If you will excuse the florid introduction to a review of this third offering from Selva, an Italian post-metal trio, I got a similar feeling of life-forms unearthed with repeated listens to this two-song EP. On first impressions there are two 11-plus minute squalls of blackened screamy intensity. All well and good. But then you notice things; variations, major-chord progressions that your reptilian brain responds to by giving you goose-bumps (I believe the young folk call this ‘all the feels’)… jaw-dropping rhythmical holes to fall into with no discernible escape.
Those who have followed Selva up to now will know what to expect. Their debut, Life Habitual, was a stunning first foray into the bear-pit that is post-metal. And the follow-up album, Eléo, showed that the band were not afraid of a lengthy atmospheric blast, nor were they shy of throwing in a few hooks that if turned down a little, would grace any pop song. It was one of my favourite albums of 2016.
And so to Doma, which starts with ‘Silen’ and its ambient electronic hum punctuated by theatrical guitar power chords. If Selva do not begin this song when playing live with a ton of dry ice, they are missing a trick.
The intensity rises slowly until suddenly you realise that you’re listening to a frenetic black metal frenzy, where the unintelligible screamed vocals are a fourth instrument. It is marvelous: oppressive and uplifting at the same time. It then morphs into a churning riff which will make all but the dead nod their head, then heads back to a reprise of the introduction, but this time accompanied by a shimmering guitar.
I could go on. But that would ruin the surprise for you – there is so much to this song, it deserves a little mystery. And every listener is bound to discover their own favourite parts.
The second song, ‘Joy’ is not nearly as intense, beginning with a languid vamp (languid for this band, anyway). And there is a lot more melody, barring for a lengthy barrage in the middle of the song, where the band blast their way through one chord for what seems like an eternity. Just as you are about to yell “Stop!” it relents.

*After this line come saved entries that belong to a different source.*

Simulation summary

gas-phase dissociative electron attachment e⁻ + Ge(O)Me → GeMe⁻ + O by PBE0-D3(BJ)//ωB97X-D3(BJ) (remark: not checked against measurements) -> thermodynamic threshold (T = 0 K) 3.71 eV
electron-induced loss of a singly charged chlorine cation from gas-phase InCl3(PH3) leaving neutral InCl2(PH3) and 2 free electrons by B2GP-PLYP-D3(BJ)//ωB97X-D3(BJ) (remark: not checked against measurements) -> thermodynamic threshold (T = 0 K) 16.78 eV
reaction W(PF3)3(g) + e⁻ → W(PF3)2(g) + PF3⁻(g) by ωB97M-V//ωB97X-D3(BJ) (remark: not checked against measurements) -> thermodynamic threshold (T = 0 K) 3.09 eV
gas-phase ion-pair formation e⁻ + 1-C4F8 → CF3CFCFCF2⁺ + F⁻ + e⁻, parent molecule: octafluoro-1-butene by ωB97M-V//ωB97X-D3(BJ) (remark: not checked against measurements) -> thermodynamic threshold (T = 0 K) 9.55 eV
reaction ZrS(g) + e⁻ → Zr⁺(g) + S⁻(g) + e⁻ by ωB97M-V//ωB97X-D3(BJ) (remark: not checked against measurements; a ground state's spin is unsure; spin-contaminated; an atom's spin-orbit lowering may be too small) -> thermodynamic threshold (T = 0 K) 9.88 eV
formation of the SiH⁺/NH2⁻ ion pair in electron collisions with free SiH(NH2) molecules by CCSD(T)//ωB97X-D3(BJ) (remark: not checked against measurements) -> thermodynamic threshold (T = 0 K) 11.69 eV
gas-phase DEA reaction PbBr3 + e⁻ → PbBr2⁻ + Br by B2GP-PLYP-D3(BJ)//ωB97X-D3(BJ) (remark: not checked against measurements) -> thermodynamic threshold (T = 0 K) -1.00 eV
ion-pair production in the gas phase (e + Ru(C2H4)(CO)3 → CO⁺ + Ru(C2H4)(CO)2⁻ + e) by ωB97M-V//ωB97X-D3(BJ) (remark: not checked against measurements) -> thermodynamic threshold (T = 0 K) 14.16 eV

There are two things which raises this song up from ‘great’ to ‘fucking hell, that’s amazing’. One is the half-beat of silence about five minutes in, that brings to mind the catchiest of those melodic hardcore bands that seemed to breed like wildfire in California in the 1990s. The other is the extended outro, a lovely but lonely riff that demands repeated listens, if only to see if your heart can stand the pain. In fact both sings demand repeated listens. And you will also discover the life-forms and melodies within.